Andy is such a sweetheart. Our plan had been to do shifts at the helm through the night of three hours on and three hours of sleep. Seeing the state that I was in he fed me Dramamine and sent me, Henry, Buddy and Charlie off to sleep in the aft cabin while he helmed the boat for the entire night. I felt much better after the Dramamine and slept off and on until morning. He set the alarm to wake him every 1/2 hour and slept in the cockpit.

Come morning I felt so much better. I was able to come back on deck and enjoy the rest of the journey. The seas were still rough, but not unbearable. We enjoyed some more marine life, as a huge sea turtle surfaced, then dove back into the depths. I had never seen a sea turtle in the wild. He was about 3 feet in diameter, and was only about 15 feet from the boat. It was amazing! We also saw schools of flying fish. They are quite magical to see.

After 25 hours at sea we pulled into Charleston at around 11:00am. We anchored in the anchorage across from their enormous marina, and enjoyed some much needed napping! Andy slept from 2:00pm until 7:00pm and felt like a new man.
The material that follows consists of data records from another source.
Estimated by a model fitted to DFT

Q: What does estimated hybrid DFT (HSE06) give for the Li–N complex (Li(i)–N(i)) in monoclinic hafnium(IV) oxide (P21/c, monoclinic)?
A: The binding energy (positive if they attract) (between neutral defects) is 3.49 eV.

Estimates for ideal, clean interfaces

ML-r²SCAN+rVV10 predicts that a nickel monosilicide (011)/magnesium bromide (0001) junction (remark: this method failed a lab check: work of separation) has a work of separation W_sep of 0.25 J/m2. ML-r²SCAN+rVV10 gives a tantalum(110)/V3B2(100) junction a work of separation W_sep of 5.69 J/m2. ML-r²SCAN+rVV10 predicts that a Sr3SiO(010)/calcium molybdate (001) junction has a work of separation W_sep of 1 J/m2. ML-r²SCAN+rVV10 predicts that P63mc KSnAs(10-10) on P4/nmm LaOF(001) has a work of separation W_sep of 0.73 J/m2. ML-r²SCAN+rVV10 predicts that a LiGa(100)/Sr2Nb5O9(001) junction has a work of separation W_sep of 1.64 J/m2. ML-r²SCAN+rVV10 predicts that I4/m Ta4N5(001) on Fm-3m ScN(100) (remark: this method failed a lab check: work of separation) has a work of separation W_sep of 2.15 J/m2. ML-r²SCAN+rVV10 gives a Nb3Au(110)/trigonal silica(10-10) junction (remark: this method failed a lab check: work of separation) a work of separation W_sep of 3.45 J/m2. ML-r²SCAN+rVV10 predicts that a hexagonal niobium nitride (10-10)/copper aluminum ditelluride (110) junction (remark: this method failed a lab check: work of separation) has a work of separation W_sep of 0.73 J/m2. ML-r²SCAN+rVV10 gives Pm-3m LiTl(100) on Fm-3m Co2FeAl(111) a work of separation W_sep of 2.5 J/m2. ML-r²SCAN+rVV10 gives Pm-3m NbRh3(110) on R-3m CuAlO2(01-12) (remark: this method failed a lab check: work of separation) a work of separation W_sep of 1.59 J/m2. ML-r²SCAN+rVV10 gives Pmmn Ag3Sn(001) on R-3m CaGa2As2(10-14) (remark: this method failed a lab check: work of separation) a work of separation W_sep of 0.94 J/m2. ML-r²SCAN+rVV10 predicts that a HfMo2(100)/Cs2HgO2(001) junction (remark: this method failed a lab check: work of separation) has a work of separation W_sep of 1.41 J/m2. ML-r²SCAN+rVV10 predicts that a strontium(0001)/thallium indium ditelluride (100) junction (remark: this method failed a lab check: work of separation) has a work of separation W_sep of 1.27 J/m2. ML-r²SCAN+rVV10 predicts that a barium zinc fluoride (010)/RbLaS2(0001) junction has a work of separation W_sep of 0.19 J/m2. ML-r²SCAN+rVV10 gives Fm-3m Cu(111) on R-3m NaN3(01-12) (remark: this method failed a lab check: work of separation) a work of separation W_sep of 0.5 J/m2. ML-r²SCAN+rVV10 gives a titanium monoboride (210)/hexagonal cobalt(10-10) junction a work of separation W_sep of 4.75 J/m2.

Estimated by a model fitted to DFT

estimated HSE06 gives the W_Hf-Li_i complex in monoclinic HfO2 in P21/c an equilibrium binding energy at the conduction band's bottom of 0.93 eV. surrogate HSE06 gives the As_Zr-C_Zr pair in HfZrO4 in Pc (an ordered alloy) a neutral complex dissociation energy of 0.84 eV. ML-estimated HSE06 predicts that a Zr atom at an interstitial site beside a Cl atom occupying an O site in monoclinic ZrO2 in P21/c has a complex binding energy for total charge -2 of 0.7 eV. ML-estimated HSE06 predicts that interstitial H in the first coordination shell of the Nb_Ga substitutional defect in hexagonal GaN has a binding energy of the pair in charge state +3 of -0.67 eV. ML-estimated HSE06 gives a gallium atom occupying an aluminum site next to interstitial nickel in alpha-Al2O3 in R-3c (remark: shallow levels aren't counted) a ε(+2/+1) above the valence band maximum of 2.81 eV. estimated r2SCAN predicts that Cu migration by the interstitial mechanism in SiC in P63mc (4H, charge -1) has a migration barrier of 1.51 eV. surrogate HSE06 gives a nearest-neighbor pair of interstitial Ni and substitutional Al on the C sublattice in diamond (remark: shallow levels aren't counted) a thermodynamic +1/0 level above the valence band of 0.92 eV. ML-predicted HSE06 gives the Cd_Al substitutional defect paired with one Hf atom in place of a host Al atom at nearest-neighbour distance in wurtzite AlN a binding energy (positive if they attract) (Cd_Al(0) + Hf_Al(+1) → Cd_Al–Hf_Al(+1)) of 0.17 eV.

All in all I think our first long voyage could be deemed a great success! My sea sickness is an ongoing battle, but I keep soldiering on and am sure it will get easier and easier. The time saved is immense, so I'm sure we will do a few more overnight trips before we get home. Time out at sea is also much more enjoyable than the ICW because it's easier to relax and leave the helm to live your life while you're out there. Being in the ICW feels more like driving a car. Someone has to be alert and at the helm at all times. There is so much traffic, and so many curves in the road! On this trip we had 20 hours between waypoints and no boats in sight! Talk about relaxing!